### Exercise instructions
Using the material below, return exactly the lines between the one holding "MS-PBEl, -, 5.00" and the one holding "Sc4In2O (scandium indium", inclusive, and no others.

◇ ◇ ◇ ◇ ◇ ◇ ◇

DFT results

Formula & Case & Theory & Remark & Arrhenius activation energy of molecular desorption at 400 °C [eV] & log10[k_des,mol (s⁻¹)] at 250 °C & log10[k_des,mol (s⁻¹)] at 400 °C & log10[k_des,mol (s⁻¹)] at 550 °C \\
\hline
amorphous SiO2 with 4.1 OH per nm² & MoO2Cl2 adsorbed on a full inhibitor layer of (3-aminopropyl)triethoxysilane (bound by APTES + H* → SiC7H18NO2* + C2H6O; 1.4 per nm²), less one molecule per cell,, 1.45 nm² cell & transition-state theory on rev-vdW-DF2//r2SCAN+rVV10 & not checked against measurements; one patch of a glass that a learned potential made; the slab has a lower form; with estimated vibrations & 0.87 & 9.6 & 11.5 & 12.6 \\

{"formula": "La6FeAu2", "sg": "No. 14", "xc": "r²SCAN", "d_NN(La–Fe) [Å]": 2.61, "d_NN(La–Au) [Å]": 3.11}
{"formula": "Ba2Ag3Ga5", "sg": "No. 72", "xc": "r²SCAN", "nearest-neighbour Ga–Ga distance [Å]": 2.61, "d_NN(Ag–Ga) [Å]": 2.68, "d_NN(Ba–Ga) [Å]": 3.47}
{"formula": "NiZnSn", "sg": "F-43m", "xc": "r²SCAN", "d_NN(Ni–Sn) [Å]": 2.55, "d_NN(Ni–Zn) [Å]": 2.55}
{"formula": "C14H8N2O4", "sg": "No. 7", "xc": "r2SCAN+rVV10", "d_NN(H–O) [Å]": 1.07, "d_NN(C–H) [Å]": 1.08, "d_NN(C–O) [Å]": 1.21, "d_NN(C–N) [Å]": 1.34, "nearest-neighbour C–C distance [Å]": 1.38}
{"formula": "Ti3Mo2Pt", "sg": "No. 123", "xc": "r²SCAN", "d_NN(Ti–Mo) [Å]": 2.70, "d_NN(Ti–Pt) [Å]": 2.75}
{"formula": "Cr4GaSnN2", "sg": "No. 187", "xc": "r²SCAN", "d_NN(Cr–N) [Å]": 1.99, "d_NN(Cr–Ga) [Å]": 2.71, "d_NN(Cr–Sn) [Å]": 2.85}
{"formula": "Sr5In9", "sg": "No. 166", "xc": "r²SCAN", "nearest-neighbour In–In distance [Å]": 3.01, "d_NN(Sr–In) [Å]": 3.29}
{"formula": "La2Mo3O12", "sg": "C2/c", "xc": "r²SCAN", "d_NN(Mo–O) [Å]": 1.74, "d_NN(La–O) [Å]": 2.46}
Computed values

| Formula | Case | Functional | Remark | Energy to move an interstitial solute from bulk Mo to the free surface, solute as found on cleavage (negative if bound) [eV] |
|---|---|---|---|---|
| oxygen at the Σ5 (210)[001] symmetric tilt grain boundary in bcc molybdenum | one solute atom per 0.89 nm² | r²SCAN | not checked against measurements | -4.16 |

Computed values

* tetragonal Ru$_4$Ir$_4$Ni (I4/mmm): BEEF-vdW density of states within about 0.2 eV of the Fermi level 0.895 states/eV per atom
* cubic UAs(110) surface (Pm$\bar{3}$m), 12.2-Å-thick slab: r²SCAN+SOC density of states within about 0.2 eV of the Fermi level 0.876 states/eV per atom, largest spin moment on one atom 2.709 μB, largest orbital moment on one atom, in size 1.202 μB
crystal & symmetry & system & method & remark & maximum zone-center phonon frequency (no LO-TO splitting) [1/cm] \\
\hline
Mn$_{6}$N & P$\bar{3}$1m, trigonal & -0.8% equibiaxial strain in (0001) & GGA-PBEsol & without LO-TO splitting & 693 \\
Cd$_{2}$HgZnSe$_{3}$S & Pmm2, orthorhombic & +2.4% equibiaxial strain in (001) & PET-MAD-S 1.6 (machine-learned potential) & without LO-TO splitting & 262 \\
BaLaTe$_{2}$ & P4/mmm, tetragonal & - & MACE-MPA-0 (machine-learned potential) & without LO-TO splitting & 139 \\
Bi₂STeSe & #10 & - & DFT-LDA & without LO-TO splitting & 207 \\
AlLa$_{2}$Y & P4mm, tetragonal & - & MACE-MPA-0 (machine-learned potential) & without LO-TO splitting & 212 \\
K2AgIrCl6 & P-3m1 & -0.5% uniaxial strain along [1-100] & r²SCAN & without LO-TO splitting & 319 \\
cubic cesium hafnium bromide & - & I4/m before relaxation & r²SCAN+D3(BJ) & without LO-TO splitting & 203 \\
CaPdF$_{6}$ & Fm$\bar{3}$m, cubic & - & GGA-PBEsol & without LO-TO splitting & 624 \\
La3AlO & Pm-3m & - & GGA-PBEsol & without LO-TO splitting & 374 \\
1T-zirconium ditelluride & P$\bar{3}$m1, trigonal & +3% axial strain along [11$\bar{2}$0] at fixed cross-section & r²SCAN+D3(BJ) & without LO-TO splitting & 210 \\
KMg$_{4}$Sb$_{3}$ & R$\bar{3}$m, rhombohedral & - & r²SCAN & without LO-TO splitting & 311 \\
In$_{2}$AlGaTe$_{4}$ & C2, monoclinic & - & vdW-DF2 & without LO-TO splitting & 283 \\
In$_{5}$P$_{2}$As$_{3}$ & I$\bar{4}$m2, tetragonal & - & r²SCAN & without LO-TO splitting & 319 \\
Sc2O2Se & P-3m1 & - & GGA-PBEsol & without LO-TO splitting & 494 \\
NiPtAl$_{2}$ & P4/mmm, tetragonal & constrained to the RuPtAl$_{2}$ lattice & MACE-MPA-0 (machine-learned potential) & without LO-TO splitting & 291 \\
LaHgSbO & P4/nmm, tetragonal & constrained to the LaHgAsO lattice & HSE & without LO-TO splitting & 384 \\
Nb2TiSiC4 & P3m1 & +4.5% shear strain between [1-100] and [0001] & r²SCAN & without LO-TO splitting & 734 \\
CaLaAg$_{2}$ & Fm$\bar{3}$m, cubic & - & GGA-PBEsol & without LO-TO splitting & 168 \\
WMoRu5Ag & Amm2 & - & GGA-PBEsol & without LO-TO splitting & 251 \\
Pd$_{2}$CuSn & I4/mmm, tetragonal & -3% equibiaxial strain in (010) & r²SCAN & without LO-TO splitting & 198 \\
Pt$_{4}$SSe$_{7}$ & P3m1, trigonal & - & r²SCAN+D3(BJ) & without LO-TO splitting & 316 \\
K$_{3}$TaSeTe$_{3}$ & R3m, rhombohedral & +2.4% axial strain along [1$\bar{1}$00] at fixed cross-section & r²SCAN & without LO-TO splitting & 282 \\
InSn & P6$_{3}$/mmc, hexagonal & - & MACE-MPA-0 (machine-learned potential) & doubtful: it relaxed to a cell whose proportions differ from the given one's by over 8%; without LO-TO splitting & 116 \\
ZrTi$_{4}$MoN$_{6}$ & P3m1, trigonal & - & GGA-PBEsol & without LO-TO splitting & 597 \\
First-principles data

formula, space group, case, method, remark, work function [eV]
Sc3BC3, No. 123, "(110) slab, 11.7 Å film", MGGAC, -, 3.77
U3Si, I4/mcm, "(101) surface, 9.7 Å film", r2SCAN+SOC, -, 3.57
La6GeTe5, No. 12, "(010) slab, 6.7 Å film", PBEsol, -, 2.95
intermetallic La4InGa2, No. 166, "(10-11) slab, 4.5 Å film", HSE06, -, 2.35
Ni5Ge (nickel germanide), -, "thin film exposing the (100) face, about 11 Å thick, with Pt for the outermost Ni", r2SCAN, doubtful, 5.17
ordered Hf0.8Ti0.2Zn, No. 123, "(101) slab, 12.6 Å film", HISS, -, 3.94
intermetallic CaPd2Sn, -, "thin film exposing the (100) face, about 8 Å thick (on the ordered crystal's own axes), with Ge for the outermost Sn", r2SCAN, -, 3.07
intermetallic TaW4Mo4, No. 139, "(100) slab, 14.2 Å film", r2SCAN, -, 4.11
CoPtNi3, I4mm, "(110) surface, 3.6 Å film", PBEsol, -, 5.27
Ti4Fe2As3 (titanium iron arsenide), No. 38, "(010) slab, 16.6 Å film", r2SCAN+rVV10, doubtful, 3.91
intermetallic CoCu2Al, No. 160, "(11-20) slab, 6.5 Å film", HSE06, doubtful, 4.25
ordered PtS1.5Se0.5, -, "Rh atom occupying a Pt lattice site (RhPt) (site 3 of 3) in a sheet, 1 in 12", r2SCAN, -, 6.31
SnAsSe3, P63mc, "sheet, 1 layer", MS-PBEl, -, 5.00
V2Pt3Zn, P4/mmm, "(110) surface, 3.8 Å film", BLYP, -, 4.25
intermetallic Pt2Pd8Sn, No. 12, "(001) slab, 5.9 Å film", PBEsol, -, 5.10
Zr2FeIn, -, "(110) film, about 9 Å thick (on the ordered crystal's own axes), with Sn for the outermost In", PBEsol, -, 3.94
Hf2VS4Se2, No. 12, "2D sheet, 1 layer", r2SCAN+D3(BJ), -, 6.03
intermetallic SrPtZn, No. 189, "(10-10) slab, 18.8 Å film", r2SCAN, -, 2.24
WSeTe, -, "Ga atom occupying a W lattice site (GaW) in a sheet, 25% Ga", r2SCAN+SOC, doubtful, 5.29
Sc4In2O (scandium indium oxide), No. 139, "(001) slab, 22.6 Å film", r2SCAN+D3(BJ)-ATM, doubtful, 3.58
TaSnSe2 (tantalum tin selenide), No. 194, "(11-20) slab, 8.5 Å film", r2SCAN, -, 4.32
intermetallic Ir3Rh5, No. 123, "(110) slab, 3.8 Å film", HSE06, -, 5.37
Hf2S (dihafnium sulfide), No. 194, "(11-20) slab, 6.7 Å film", PBEsol, -, 3.52
MoGeSi, No. 129, "(100) slab, 8.5 Å film", r2SCAN, -, 4.75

First-principles data

| Formula | Symmetry | Case | Theory | Remark | Result |
|---|---|---|---|---|---|
| TaWTe4 | P-6m2, No. 187 | - | revPBE | doubtful: the average over energy may be far from the value at the Fermi level itself, and can even change the other way | density of states within about 0.4 eV of the Fermi level 0.436 states/eV per atom |
| HfZr2TiN2 | Amm2, No. 38 | v_Hf^0, 24-atom simulation cell | PW91 | - | density of states within about 0.4 eV of the Fermi level 0.637 states/eV per atom |
| NaTlIn2C2 | P-6m2, No. 187 | Pb_Tl, 1-in-4 replacement | DFT (r2SCAN) | - | density of states within about 0.4 eV of the Fermi level 0.266 states/eV per atom |
| Fe3CoB2 | Fmm2, No. 42 | v_Fe^0 (next to 4 B, 4 Co and 7 Fe), 36-atom simulation cell | DFT-PBE | - | density of states within about 0.4 eV of the Fermi level 0.791 states/eV per atom; spin polarisation near the Fermi level -22.82 %; net spin moment of the cell 37.1 μB; largest spin moment on one atom 2.208 μB |
| B2NAs | C2/m, No. 12 | O_N, doped with 25% oxygen, biaxially strained by +3% in the ordered crystal's own (010) plane | GFN1-xTB (tight binding) | - | density of states within about 0.4 eV of the Fermi level 0.194 states/eV per atom |
| IrCoNiAl3 | P4mm, No. 99 | - | DFT-PBEsol | - | density of states within about 0.4 eV of the Fermi level 0.397 states/eV per atom; spin polarisation near the Fermi level 9.41 %; shear modulus (Hill average) 102.6 GPa; Young's modulus (Hill average) 263.0 GPa; elastic constant C11 306.4 GPa; elastic constant C12 139.9 GPa |
| Al3Zn | P63/mmc | - | DFT (LDA) | - | density of states within about 0.4 eV of the Fermi level 0.406 states/eV per atom |
| LaIr3B2 | P6/mmm | Ba substituting for La, 16.7% Ba | LAK | - | density of states within about 0.4 eV of the Fermi level 0.260 states/eV per atom |
| Ni2PdSb4 | C2/m, No. 12 | - | DFT (r2SCAN) | - | density of states within about 0.4 eV of the Fermi level 0.494 states/eV per atom |
| LaCu2 | P6/mmm, No. 191 | Na_La, 1-in-12 replacement | DFT-PBEsol | - | density of states within about 0.4 eV of the Fermi level 0.630 states/eV per atom |
| TaWMoSi6 | Cm, No. 8 | H_i^0, 27-atom simulation cell | SCAN | - | density of states within about 0.4 eV of the Fermi level 0.183 states/eV per atom |
| Li2AuCd | Fm-3m | In substituting for Cd, 1 in 8 | r²SCAN+D4 | - | density of states within about 0.4 eV of the Fermi level 0.279 states/eV per atom |
| TiTaNi2Al4 | Pmm2 | - | DFT-PBE | - | density of states within about 0.4 eV of the Fermi level 0.771 states/eV per atom |
| In4N2PSb | P1, No. 1 | v_P^0, 32-atom simulation cell | DFT-PBEsol | - | density of states within about 0.4 eV of the Fermi level 0.167 states/eV per atom |
| ZrSiO | P4/nmm | - | DFT-PBEsol | - | density of states within about 0.4 eV of the Fermi level 0.201 states/eV per atom |
| Ag3Al4 | I4/mmm, No. 139 | - | DFT (r2SCAN) | - | density of states within about 0.4 eV of the Fermi level 0.287 states/eV per atom |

Crystal & Theory & Remark & Cahill-Pohl minimum thermal conductivity at 300 K [W/m-K] & High-temperature minimum thermal conductivity (Cahill model) [W/m-K] & Longitudinal speed of sound [km s⁻¹] & Shear wave speed [km s⁻¹] \\
\hline
Ge40As26Se34 glass (at.%) & r2SCAN+rVV10 & a learned potential made the glass; its conductivities tend to be high & 0.39 & 0.41 & 3.03 & 1.70 \\
Ge31Te6Se63 glass (at.%) & r2SCAN+rVV10 & a learned potential made the glass; its conductivities tend to be high & 0.25 & 0.25 & 2.15 & 1.18 \\
(ZrO2)0.35(HfO2)0.316(Ta2O5)0.13(TiO2)0.203 glass & r2SCAN+rVV10 & a learned potential made the glass & 0.93 & 1.0 & 4.93 & 2.54 \\
(SiO2)0.82(La2O3)0.06(MgO)0.087(K2O)0.033 glass & r2SCAN+rVV10 & a learned potential made the glass & 0.97 & 1.1 & 5.35 & 3.13 \\
20Li2O·80GeO2 glass & r2SCAN+rVV10 & a learned potential made the glass & 0.89 & 0.98 & 4.41 & 2.52 \\
(Al2O3)0.37(BaO)0.342(SiO2)0.219(ZrO2)0.068 glass & r2SCAN+rVV10 & a learned potential made the glass & 0.88 & 0.97 & 5.00 & 2.71 \\
amorphous Ti68Nb32 oxide & r2SCAN+rVV10 & a learned potential made the glass & 1.1 & 1.3 & 5.82 & 3.13 \\
amorphous Hf45Zr23Si18Al14 oxynitride with 23% N & r2SCAN+rVV10 & a learned potential made the glass & 1.0 & 1.2 & 5.41 & 2.88 \\
Ge5As27Se68 glass (at.%) & r2SCAN+rVV10 & a learned potential made the glass; its conductivities tend to be high & 0.25 & 0.25 & 2.10 & 1.12 \\
(In2O3)0.439(SiO2)0.288(MgO)0.273 glass & r2SCAN+rVV10 & a learned potential made the glass & 0.94 & 1.1 & 5.13 & 2.63 \\
amorphous Si56Ca32Al12 oxide & r2SCAN+rVV10 & a learned potential made the glass & 1.0 & 1.2 & 5.56 & 3.30 \\
amorphous Ge44Se56 & r2SCAN+rVV10 & a learned potential made the glass; its conductivities tend to be high & 0.32 & 0.33 & 2.59 & 1.40 \\
Sb39Te21Se40 glass (at.%) & r2SCAN+rVV10 & a learned potential made the glass; its conductivities tend to be high & 0.25 & 0.25 & 2.24 & 1.19 \\
Si49C23N19H9 glass (2.643 g/cc) & r2SCAN+rVV10 & a learned potential made the glass & 1.5 & 2.2 & 9.46 & 5.87 \\
amorphous Zn54In22Sn19Ga5 oxide & r2SCAN+rVV10 & a learned potential made the glass & 0.93 & 1.0 & 5.11 & 2.53 \\
amorphous N49Si46B5 at 2.811 g/cm³ & r2SCAN+rVV10 & a learned potential made the glass & 1.5 & 2.2 & 9.63 & 5.67 \\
Simulation summary

compound & symmetry & system & functional & remark & computed band gap [eV] & measured \\
\hline
Pb$_2$SnS$_3$ & P2$_1$/m & - & r2SCAN & - & 0.73 & - \\
Sr$_2$HfSnO$_6$ & Pmna & - & HSE06@PBE & - & 4.52 & - \\
Co$_5$Pt & P2/m & - & PBEsol & - & 0.00 & - \\
ordered KBr$_{0.25}$Cl$_{0.75}$ & Im-3m & - & r²SCAN+D4 & - & 5.53 & - \\
Y$_3$NbO$_7$ & Cmcm & - & WC & - & 2.84 & - \\
BaSrTi$_2$O$_6$ (BST50) & P4/mmm & - & PBEsol & - & 1.83 & Ba0.5Sr0.5TiO3 (alloy, Pm-3m): optical gap 3.2 eV (film, spin-coated at 8000 rpm on Si(100), annealed 850 C, reflectance Tauc plot) \\
LiGaS$_2$ (lithium thiogallate) & R3m & - & HSEsol & - & 1.67 & LiGaS2 (Pna21): band gap 4.15 eV \\
LuScSiGeO$_7$ & P1 & - & HSE06 & - & 6.42 & - \\
WP (tungsten phosphide) & P6$_3$mc & (10-10) slab, film 7.8 angstroms in thickness & WC & - & 0.00 & bulk WP (Pnma): band gap 0 eV (a metal, no gap) \\
ordered Ge$_{0.5}$Si$_{0.5}$O$_2$ & P-42$_1$m & (100) slab, film 4.4 angstroms in thickness & HSE06@PBE & - & 5.76 & - \\
ordered GaP$_{0.5}$As$_{0.5}$ & R3m & (11-20) slab, film 7.8 angstroms in thickness & r2SCAN & - & 1.30 & bulk GaP0.5As0.5 (alloy, F-43m): band gap 2.0 eV (300 K) \\
CsPbBrCl$_2$ perovskite & P4/mmm & - & GW (G0W0@PBEsol) & - & 2.40 & CsPbBrCl2 (alloy, Pnma): band gap 2.88 eV \\
SnSb$_2$Se$_2$Te$_2$ & R3m & 2D form, 2-layer slab & r²SCAN+rVV10 & doubtful: the gap is so narrow that the bands may be crossed or inverted & 0.12 & - \\
Sn$_2$PbGeSe$_4$ & - & 2D form & HSEsol & - & 1.55 & - \\
theta-alumina & - & (100) slab, film 5.8 angstroms in thickness & HSEsol & - & 5.88 & bulk Al2O3 (θ, C2/m): band gap 7.4 eV \\
Pb2SnSe2Te & I4mm & - & PBEsol & - & 0.16 & - \\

With rev-vdW-DF2, we obtain for the reaction AlH3* + ScI3* → AlH3I* + ScI2* on Al/Sc-terminated Al3Sc(111) (remark: the barrier may be too low, as DFT didn't follow the whole path) a Sc-I distance in the transition state (breaking bond) of 3.81 Å, a Al-I distance in the transition state (forming bond) of 2.58 Å, a magnitude of the transition state's imaginary frequency (rigid slab) of 25 cm-1, a net Bader charge on the adsorbate in the transition state of -0.87 e and a zero-point correction to the forward barrier of 0.05 eV.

When SbInO3 [R3c] is calculated with PBEsol, the highest zone-centre vibration of the computed cell is 654.0 cm⁻¹. When Nb2Si [I4/mcm] is calculated with HSE06, the volume is 16.1 Å³/atom. We ran LDA on Zr3MoPt2 [P4/mmm] and found that its density of states within about 0.2 eV of the Fermi level is 0.915 states/eV per atom. We ran PBEsol on Ti2CS [R3m] and found that its formation energy is -1.36 eV/atom. We ran r2SCAN+rVV10 on hexagonal Ni3N (biaxial ε∥ = -1.2%, (10-10) plane) and found that its volume is 9.4 Å³/atom. When W2Al [I4/mcm] (constrained to the Nb2Al lattice) is calculated with r²SCAN, the density of states within about 0.2 eV of the Fermi level is 0.629 states/eV per atom, the Drude plasma energy (mean over directions) is 3.765 eV, the Drude plasma energy (in the basal plane) is 3.241 eV, the Drude plasma energy (along c) is 4.640 eV, the resistivity times mean free path, ρλ (mean over directions) is 14.71 10⁻¹⁶ Ω m² and the resistivity times mean free path, ρλ (in the basal plane) is 19.03 10⁻¹⁶ Ω m². When GaVO4 [Cmcm] is calculated with HSE06, the bulk modulus is 112 GPa. When Cs2MoOF5 [I4mm] is calculated with PET-OMat-S+D3(BJ) (machine-learned potential), the lowest optical phonon at the zone centre (negative if imaginary) is 48.83 cm⁻¹. When Ag2In2TeSe3 [C2] is calculated with HSE06, the theoretical band gap is 0.95 eV. We ran r²SCAN on BeGeN2 [I-42d] (biaxial ε∥ = +1.6%, (001) plane) and found that its theoretical band gap is 3.65 eV. Experiment gives unstrained BeGeN2 (Pmc21) a band gap of 4.9 eV (powder, diffuse reflectance). We ran PBEsol on TiCuZnAl [Pmmm] and found that its volume is 14.0 Å³/atom. When ZrTa2Rh9 [P-3m1] (-2% uniaxial strain along [11-20]) is calculated with HSE06, the density of states within about 0.4 eV of the Fermi level is 0.405 states/eV per atom, the energy relative to the unstrained cell is 8.208 meV/atom and the uniaxial stress, positive in tension is -9.353 GPa. When Nb3Pd [Pm-3n] (constrained to the V3Pd lattice) is calculated with HSE06 (remark: doubtful: the k-mesh, or the interpolation on it, may be too coarse; without LO-TO splitting), the highest zone-center phonon frequency is 322 cm-1. We ran r²SCAN on Cd5Se2Te3 [R3m] and found that its density is 5.617 g/cm³, its mean distance to the nearest neighbour is 2.739 Å, its lattice constant a is 4.520 Å, its lattice constant c is 55.29 Å and its mean distance from the Cd site to its 4 nearest neighbours is 2.769 Å. We ran PBEsol on Ga3AlP2As2 [Cmm2] and found that its volume is 21.4 Å³/atom. When YVS4 [P-1] (3 GPa) is calculated with PET-OMat-S+D3(BJ) (machine-learned potential), the volume is 21.0 Å³/atom. We ran r²SCAN on NbMo2Al9 [Fmmm] and found that its formation energy is -0.36 eV/atom. We ran Tersoff (force field) on SiGe [Imm2] (-0.8% biaxial strain in the (001) plane) (remark: without LO-TO splitting) and found that its highest zone-center phonon frequency is 518 cm-1. Experiment gives Si0.5Ge0.5 (diamond-type random alloy, Fd-3m) a highest zone-centre phonon of 490 cm⁻¹ (film, 300 K, Raman scattering). When PdCu7 [Fm-3m] is calculated with MS-PBEl, the density of states within about 0.2 eV of the Fermi level is 0.293 states/eV per atom. We ran PBEsol+U on Tl2HgSiSe4 [I-42m] and found that its volume is 31.2 Å³/atom. We ran r²SCAN on PtNiCuRu [Pmmm] (remark: doubtful: the cell and its end members may not have kept one structure) and found that its energy of mixing from PtNiCu2 and PtNiRu2 in the P4/mmm structure is 134.6 meV/atom. We ran r²SCAN on FrK3Br4 [Cmmm] and found that its lowest optical phonon at the zone centre (negative if imaginary) is 31.09 cm⁻¹. When LaBS3 [C2/m] is calculated with evGW0@r2SCAN, the theoretical smallest direct gap is 3.947 eV. In the lab, LaBS3 (Pna21) shows a band gap of 3.18 eV. We ran r²SCAN on Cs2AgAs [Cmcm] and found that its static dielectric constant is 11.6.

DFT results

formula; symmetry; case; functional; remark; highest phonon wavenumber at q = 0 (without LO–TO splitting) [cm-1]; expt.
monoclinic Ba2CdB2O6; C2/m; -; DFT (PBEsol); without LO-TO splitting; 1219; -
cubic InNbO4 (indium niobate); F-43m; -; DFT (r2SCAN); without LO-TO splitting; 988; InNbO4 (P2/c): highest zone-centre phonon = 817 cm⁻¹ (powder, Raman spectroscopy)
BaIr2Cu; R3m; -2.4% biaxial strain in the (0001) plane; DFT (r2SCAN); without LO-TO splitting; 238; -
A-type yttria; P-3m1; ε_biax = +2.4% in the (0001) plane, all other strains zero; DFT (PBEsol); without LO-TO splitting; 460; unstrained Y2O3 (Ia-3): highest zone-centre phonon = 592 cm⁻¹ (powder, Raman)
Calculated properties

r²SCAN gives Ga2TiV5 in R3m a formation energy of -0.3 eV/atom.

r²SCAN gives Ga2Ge7 in P-3m1 a formation energy of 0.0 eV/atom.

r²SCAN+U predicts that NiO5Si2 in C2/c has a formation energy of -2.5 eV/atom.

r²SCAN predicts that B2CaO6Te in P1 has a formation energy of -2.3 eV/atom.

r²SCAN predicts that Ga3O4 in R-3m has a formation energy of -1.8 eV/atom.

r²SCAN gives Ag2HfIrO5 in Pm a formation energy of -1.6 eV/atom.

rev-vdW-DF2 gives ClF in P2_1/c a formation energy of -0.5 eV/atom.

r²SCAN predicts that AlBNa2O4 in P2_1/c has a formation energy of -2.6 eV/atom.

r²SCAN predicts that Co2HMnO6 in Pnma has a formation energy of -1.4 eV/atom.

r²SCAN gives CrY in Pbcm a formation energy of 0.1 eV/atom.

r²SCAN+rVV10 gives NpPd2Sb in P63/mmc a formation energy of -0.7 eV/atom.

r²SCAN gives Bi2RuO5 in P21/c a formation energy of -1.2 eV/atom.

r²SCAN predicts that CaFe3LaO7 in P2_1 has a formation energy of -2.4 eV/atom.

r²SCAN gives Be2InSi2N5 in Pc a formation energy of -1.1 eV/atom.

r²SCAN predicts that Sr4Y2(Se2)(P2Se6)Se4 in P21 has a formation energy of -1.6 eV/atom.

r²SCAN+rVV10 gives CN4Ti2 in P3 a formation energy of -1.1 eV/atom.

r²SCAN+rVV10 gives Fe3PS6 in Cm a formation energy of -0.4 eV/atom.

rev-vdW-DF2 gives BrF5Nb2O2 in P-1 a formation energy of -2.8 eV/atom.

r²SCAN predicts that ordered Hf0.5Ti0.5Mn2 in F-43m (no spin) has a formation energy of 0.1 eV/atom.

r²SCAN+rVV10 predicts that Ga2Se in I4_1/amd has a formation energy of -0.3 eV/atom.

HSE predicts that kyanite (Al2SiO5) in P-1 has a formation energy of -3.1 eV/atom. Measurements on it find a formation enthalpy of -2594 kJ/mol (298 K, NIST-JANAF thermochemical tables).

r²SCAN+rVV10 gives Sn3Se5 in P21/m a formation energy of -0.4 eV/atom.

r²SCAN+rVV10 gives CmSeI in Pmmn a formation energy of -1.8 eV/atom.

r²SCAN predicts that ZrTi2Ni3As in Pmm2 has a formation energy of -0.6 eV/atom.

r²SCAN predicts that Be5Fe5GaSi4 in I4 has a formation energy of -0.1 eV/atom.

r²SCAN+rVV10 predicts that Bi2GaSnTe6 in Cm has a formation energy of -0.2 eV/atom.

r²SCAN gives Re2Ru3Os3Ir4 in Amm2 a formation energy of -0.1 eV/atom.

r²SCAN gives HfCuAg2 in P4mm a formation energy of -0.1 eV/atom.

r²SCAN predicts that N5WY3 in Pnma has a formation energy of -1.5 eV/atom.

r²SCAN gives GePdRh in Pnma (no spin) a formation energy of -0.5 eV/atom.

r²SCAN+rVV10 predicts that CuGaMoO5 in Pca21 has a formation energy of -1.8 eV/atom.

r²SCAN+U gives CrF6W in P2_1/m a formation energy of -2.8 eV/atom.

◇ ◇ ◇ ◇ ◇ ◇ ◇

### Task answer
SnAsSe3, P63mc, "sheet, 1 layer", MS-PBEl, -, 5.00
V2Pt3Zn, P4/mmm, "(110) surface, 3.8 Å film", BLYP, -, 4.25
intermetallic Pt2Pd8Sn, No. 12, "(001) slab, 5.9 Å film", PBEsol, -, 5.10
Zr2FeIn, -, "(110) film, about 9 Å thick (on the ordered crystal's own axes), with Sn for the outermost In", PBEsol, -, 3.94
Hf2VS4Se2, No. 12, "2D sheet, 1 layer", r2SCAN+D3(BJ), -, 6.03
intermetallic SrPtZn, No. 189, "(10-10) slab, 18.8 Å film", r2SCAN, -, 2.24
WSeTe, -, "Ga atom occupying a W lattice site (GaW) in a sheet, 25% Ga", r2SCAN+SOC, doubtful, 5.29
Sc4In2O (scandium indium oxide), No. 139, "(001) slab, 22.6 Å film", r2SCAN+D3(BJ)-ATM, doubtful, 3.58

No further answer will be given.